The Murray family in front of the house in 1879.

Jessie: I love all your stories! And I agree with magically inexplicable ideas and writing flow. I always feel so blessed when it happens to me. Some of my most intriguing experiences have been auditory. I have had two times in my life where a voice in my left ear has kept me from real harm in a vehicular accident. I cannot explain it in the least but I believe, in the first case at leasr, that I owe it my life.

Readers, have you ever had an experience you could not explain?

18 Thoughts

  1. First of all, Sherry, you need to write that Cary Grant cozy!

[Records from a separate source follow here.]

Simulation summary

[r2SCAN] Ni3In in P63/mmc, spins alternating (0001) planes (remark: doubtful: it includes the strain energy of another functional's geometry): energy relative to the ferromagnetic start = 0.14 meV per Ni atom
[MGGAC] Ga₄SeS₃ in #8 (remark: doubtful): mean electron effective mass = 0.51 m_e
[r2SCAN] RhFe₃ in #59 (remark: doubtful: it relaxed to a cell whose proportions differ from the given one's by over 8%): lowest optical phonon at the zone centre (negative if imaginary) = -64.31 cm⁻¹
[PBEsol] CrHgO₂ in #166, spins parallel: volume = 13 Å³/atom
[HSE12s] CsCuAs in C2/m, -1.5% biaxial strain in the (100) plane, other dimensions held (remark: doubtful: the k-mesh, or the interpolation on it, may be too coarse): energy relative to the unstrained cell = 3.369 meV/atom, mean in-plane stress, positive in tension = -1.114 GPa
[WC] V₇Ni in #229: volume = 13 Å³/atom
[HSE06] B2 IrAl in Pm-3m: density of states within about 0.2 eV of the Fermi level = 0.135 states/eV per atom, shear modulus (Hill average) = 126.6 GPa, Young's modulus (Hill average) = 326.4 GPa, elastic constant C11 = 393.7 GPa, elastic constant C12 = 190.4 GPa, elastic constant C44 = 146.6 GPa
[HSE06+D3] C6H14N4O6 in P21/c, +3% biaxial strain in the (100) plane: lattice constant a = 4.833 Å, lattice constant b = 10.71 Å, lattice constant c = 10.47 Å, density = 1.501 g/cm³, mean distance to the nearest neighbour = 1.101 Å, shortest distance from C to its first shell of neighbours = 1.086 Å; vs measured: C6H14N4O6 (P21/c): a = 5.108, b = 10.539, c = 10.223 Å (200 K, X-ray diffraction, on the paper's own axes)
[HISS+SOC] AuPb in P63/mmc: bulk modulus = 71 GPa
[PBEsol] CdAsP in #5: volume = 23 Å³/atom
[revTPSS] SnGeSi3 in C2/m: calculated band gap = 0.3 eV
[HSE06@PBE] AlGaN₂ in #156: calculated band gap = 4.1 eV
[GFN1-xTB (tight binding)] Si₂CN₄ in #41: mean electron effective mass = 1.60 m_e
[PBEsol] D024 TiPt₃, -1% biaxial strain in the (0001) plane (remark: doubtful: the average over energy may be far from the value at the Fermi level itself, and can even change the other way): density of states within about 0.4 eV of the Fermi level = 0.555 states/eV per atom
[HSE06] SrTiV₂O₈ in #164, started as P-3: calculated band gap = 3.8 eV
[vdW-DF-cx] Ni₃Pd₂CuSn₂ in #6, on the lattice of Ni3Au2CuSn2: density of states within about 0.2 eV of the Fermi level = 0.612 states/eV per atom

First-principles data

Within HSEsol, Sc₅SeS₄ in Immm is found to have a density of states within about 0.2 eV of the Fermi energy of 0.418 states/eV per atom.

Computed values

Q: What does r2SCAN give for MgTa2B6 [#191]?
A: The formation energy is -0.61 eV per atom.

Task: estimate the r2SCAN+U result for V2O(PO4)2 [#62].
Answer: formation energy -2.42 eV per atom

Task: estimate the r2SCAN+rVV10 result for Cs2RuCl5F [I4mm].
Answer: formation energy -1.78 eV per atom

Q: What does r2SCAN+rVV10 give for K3Ac2BiS6 [#12]?
A: The formation energy is -1.78 eV per atom.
Computed values

Compound & Symmetry & Functional & Result \\
\hline
NiMnSc2O6 & P21/c & r2SCAN+U & pressure coefficient of the band gap dE_g/dP 14.9 meV/GPa; theoretical ∂E$_g$/∂(ln V) -2.90 eV; theoretical V(∂E$_g$^dir/∂V) -2.52 eV; logarithmic derivative of the magnetic moment with respect to volume 0.21; incompressibility K 195 GPa \\
SrPd$_3$Te & No. 107 & r2SCAN & palladium 4d occupation number per atom 9.4; mean energy of the filled palladium 4d states measured from the Fermi level -2.67 eV; tellurium 5s occupation number per atom 1.7; mean energy of the filled tellurium 5s states measured from the Fermi level -12.68 eV; tellurium 5p occupation number per atom 4.4; mean energy of the filled tellurium 5p states measured from the Fermi level -4.41 eV \\
Y$_{12}$Co$_6$Al & No. 204 & r2SCAN & yttrium 4d occupation number per atom 2.1; mean energy of the filled yttrium 4d states measured from the Fermi level -1.44 eV; cobalt 3d occupation number per atom 7.9; mean energy of the filled cobalt 3d states measured from the Fermi level -1.80 eV; aluminum 3p occupation number per atom 2.7; mean energy of the filled aluminum 3p states measured from the Fermi level -1.29 eV \\
MgCu$_3$Al$_2$ & No. 123 & r2SCAN & size of the Al NMR quadrupolar coupling C$_Q$ 0.847 MHz; max. NQR freq. (Al) 0.254 MHz \\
ordered Pd2In0.5Ga2.5 in Cm, No. 8 | GGA-PBEsol | average volume per atom: 16.7 A^3/atom
Zn2Cd2SSeTe2 in P-4 | GGA-PBEsol | average volume per atom: 26.8 A^3/atom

DFT results

At the DFT-r2SCAN level, Pd7Cu4Ag [C2/m, no. 12] shows a Pd 4d partial density of states at the Fermi level per eV per Pd atom of 0.92, a Cu 3d partial density of states at the Fermi level per eV per Cu atom of 0.23 and an Ag 4d partial density of states at the Fermi level per eV per Ag atom of 0.086.
At the DFT-r2SCAN level, Ni5GeB2 [I4/mcm, no. 140] shows a Ni 3d partial density of states at the Fermi level per eV per Ni atom of 0.53, a Ge 4s partial density of states at the Fermi level per eV per Ge atom of 0.047, a Ge 4p partial density of states at the Fermi level per eV per Ge atom of 0.33 and a B 2p partial density of states at the Fermi level per eV per B atom of 0.25.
First-principles data

Within one-shot HSE06 on r2SCAN+rVV10 orbitals and geometries, a free-standing (011) film of 8 cation layers cut from non-polar orthorhombic (Pbcn) ZrO2 (indexed on a 5.0 × 5.6 × 5.2 Å cell, with 2 H2O taken up on each face per 38 Å² cell) (remark: the same calculation in r2SCAN+rVV10 missed its lab check; the Pbcn crystal isn't quite a minimum; it may have no barrier to the lower form; only metastable) is found to have an E_surf (mean of both faces, relative to the crystal and free H2O at 0 K) of 0.36 J m⁻².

    My own “unexplained” occurrences have involved animals. One time, I looked at my cat but saw the face of my friend’s kitty, Miss Jenna, whom I kitty sat on occasion and who loved me. That cat and mine looked NOTHING alike and I blinked and thought it strange…until a few hours later, that friend called to tell me her cat had crossed the Rainbow Bridge. I asked her when, and she told me the time. Yep. Exactly when I saw her sweet, whiskery face looking at me through my cat. I have no doubt Miss Jenna stopped at my house to say goodbye on her way to the Bridge.

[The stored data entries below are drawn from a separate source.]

Computed values

formula, space group, system, expt., functional, remark, result
rutile vanadium dioxide(100) surface, -, 6.9 Å film, -, DFT (PBEsol), doubtful, mean distance to the nearest neighbour 1.812 Å; distance between the film's outermost nuclei 6.541 Å; shortest distance between two atoms 1.763 Å
lithium fluoride (LiF), -, "neutral fluorine-site vacancy (VF), 54-atom cell", -, DFT (PBEsol), -, mean outward shift of the defect site's first shell of neighbours 0.042 Å; largest shift of a host atom 0.042 Å
TaSiC2, "P3m1, trigonal", -, -, rSCAN, -, density of states within about 0.4 eV of the Fermi level 0.223 states/eV per atom
GaSc3N4, "P4/mmm, tetragonal", "neutral gallium-on-scandium antisite (GaSc) (site 2 of 2), 32-atom cell", -, DFT (r2SCAN), -, mean outward shift of the defect site's first shell of neighbours -0.016 Å; largest shift of a host atom 0.032 Å
As2Sb2SeTe4S, -, two-dimensional crystal, -, MACE-MPA-0 (machine-learned potential), -, energy of mixing from As2Sb2SeTe5 and As2Sb2SeS5 as such sheets 11.35 meV/atom
ZnMg2O3(100) surface, "C2/m, monoclinic", 12.8 Å film, -, DFT (PBE), -, calculated band gap 2.42 eV
CuPt-ordered AlInP2(11-20) surface, "R3m, rhombohedral", 8.1 Å film, -, PBEsol+D3(BJ), -, surface energy 1.05 J/m2
α-quartz SiO2, P3221, -, "formation enthalpy = -909.1 kJ/mol (chalcedony, 298 K, derived from solubility measurements)", DFT (PBEsol), -, formation energy -2.88 eV/atom
Mo2WSi6(001) surface, "C222, orthorhombic", 6.6 Å film, -, DFT (PBE), -, work function 4.30 eV
CaBaF4, "R-3m, rhombohedral", -, -, DFT (PBEsol), -, volume 16.5 Å³/atom
GaAlNP, P2221, -, -, PET-OMAD-S (machine-learned potential), -, transverse speed of sound in a polycrystal 4.035 km/s; elastic Debye temperature 541.2 K
Al4Ni3, "R-3m, rhombohedral", "gold atom occupying a nickel lattice site (AuNi) (next to 3 Al and 9 Ni), 16.7% Au", -, PW91, -, density of states within about 0.4 eV of the Fermi level 0.535 states/eV per atom
CdZnO2, -, "thin (110)-oriented layer, about 9 Å thick ({100} on the underlying cubic axes), with Mn for the outermost Cd", -, DFT (r2SCAN), -, net magnetic moment 0.62 μB/atom
aluminium chloride (AlCl3), "C2/m, monoclinic", "two-dimensional crystal, 4 layers", -, DFT (LDA), -, electron affinity 2.38 eV
Ag, Fm-3m, "(110) surface, 7.1 Å film", "Ag (Fm-3m): mean surface energy = 1.1 J/m² (solid-vapour, at the melting point)", SCC-DFTB (tight binding), -, surface energy 1.26 J/m2
Au2O3, Fdd2, "N substituting for O (2-fold site), 1 in 18", -, HSE06@PBE, -, calculated widest gap near the Fermi level 2.475 eV; calculated gap between filled and empty levels 2.475 eV; net spin moment of the cell 1 μB; largest spin moment on one atom 0.313 μB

  2. Oooh spooky ooky, i love the stories!! I agree with Annette, Sherry should write the Cary Grant cozy! Barb, I just love that house, the front porch is incredible!
    I’ve had an experience with hearing footsteps going up a wall where there was no staircase (owners had renovated an old house, removed the staircase, but evidently “someone” didn’t realize it). Pretty spooky to me!

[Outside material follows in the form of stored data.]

Simulation summary

Hf2FeCo5B2 in P4/mbm by r²SCAN => calculated energy gap 0.00 eV
V2GaAl20 in #227 by r²SCAN => calculated energy gap 0.00 eV
La2FeGaO6 in #14 by HSE => calculated energy gap 3.70 eV
Ba2AlSe3 in #12 by HSE => calculated energy gap 2.02 eV
cadmium hydroxyfluoride in #186 by G0W0 with spin-orbit coupling => calculated energy gap 4.93 eV
InNbMoO7 in #11 by DD-r²SCANH with spin-orbit coupling => calculated energy gap 3.26 eV
LuAlF6 in #148 by HSE => calculated energy gap 9.77 eV
YThO3I in P4/nmm by HSE => calculated energy gap 4.37 eV
Bi2CuO4 in P4/ncc by HSE => calculated energy gap 3.09 eV [lab value: band gap 1.8 eV (p-type)]
CsPa3O2N4 in #164 by HSE => calculated energy gap 2.07 eV
Li6InN3 in #62 by HSE => calculated energy gap 2.61 eV
Cs2TcO3F3 in #186 by DD-r²SCANH with spin-orbit coupling => calculated energy gap 6.66 eV
wurtzite GeSi in P63mc by HSE => calculated energy gap 0.96 eV [lab value: Si0.5Ge0.5 (alloy, amorphous): optical gap 1.45 eV (film, hydrogenated a-Si,Ge:H, about 50 at.% Ge, glow discharge, Tauc plot)]
Sr4Bi2Se in #55 by r²SCAN => calculated energy gap 0.53 eV
Al2GeS4 in P-3m1 by G0W0 with spin-orbit coupling => calculated energy gap 2.34 eV
MgRh2S4 in #227 by evGW0 => calculated energy gap 1.88 eV
AlTiSbO6 in #102 by HSE => calculated energy gap 3.36 eV
NbFeOsAl in #216 by r²SCANh => calculated energy gap 0.77 eV
KZn(NH2)2F in #63 by HSE => calculated energy gap 3.95 eV
K4Ga2O3(O2)2 in #5 by HSE => calculated energy gap 4.07 eV
Mg2BeTe3 in #36 by HSE => calculated energy gap 3.47 eV
cesium tellurite in #150 by HSE => calculated energy gap 4.71 eV
rubidium aluminum tungstate in #164 by DD-r²SCANH with spin-orbit coupling => calculated energy gap 8.38 eV
Li2BaSrP2 in P-3m1 by HSE => calculated energy gap 1.68 eV
La6Nd4Ir23 in #166 by r²SCAN (remark: 4f levels left out) => calculated energy gap 0.00 eV
BiInF6 in R-3 by G0W0 with spin-orbit coupling => calculated energy gap 6.95 eV
Zr3Ta2Ga3C in #63 by r²SCAN => calculated energy gap 0.00 eV
monazite lanthanum phosphate by r²SCAN => calculated energy gap 5.37 eV [lab value: band gap 8.7 eV]
BiGaO3 in #161 by r²SCANh => calculated energy gap 4.34 eV
ordered LiMg0.25Zn0.75N in #215 by r²SCAN => calculated energy gap 1.60 eV
SrCu2SiS4 in #121 by HSE06+D3 => calculated energy gap 2.30 eV [lab value: SrCu2SiS4 (P3121): band gap 3.04 eV (powder, 295 K, diffuse reflectance)]
Sn2GeO6 in #136 by r²SCAN => calculated energy gap 1.77 eV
[optB86b-vdW] VOCl (Pmmn) (remark: in its own antiferromagnetic order): magnetic moment = 0.00 μB/atom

  3. Yes, Sherry, definitely write that Cary Grant cozy. I’ve been watching old movies this week – he was so elegant. He’d be the perfect gentleman ghost.

    When I was 9 we lived in a house that had an attic accessed by a hatch in the top of a closet. My mother sent me up there for something. When I got up there, I saw my cat. Mr. Jinx was a white persian, hard to miss. I came out of that attic hatch like a streak of lightening to find my cat, sitting on my bed looking at me. I have no idea why he I saw him up there, my brother thought it might be a ferret. I was certain it was Mr. Jinx.

  4. Put me on the list of people who want Sherry to write the Cary Grant cozy.

    My sophomore year at college, I lived in a building that used to be the friary and one was said to have died in my room (nothing violent, just natural death). There was a cold spot over the closet that nothing would stick to – not even when using duct tape. The phone would ring at odd times and there wouldn’t be anything on the end – no dial tone, buzzing, breathing, nothing. The door would swing open (it was too heavy to be blown open). We took to saying, “George, knock it off” when anything weird happened.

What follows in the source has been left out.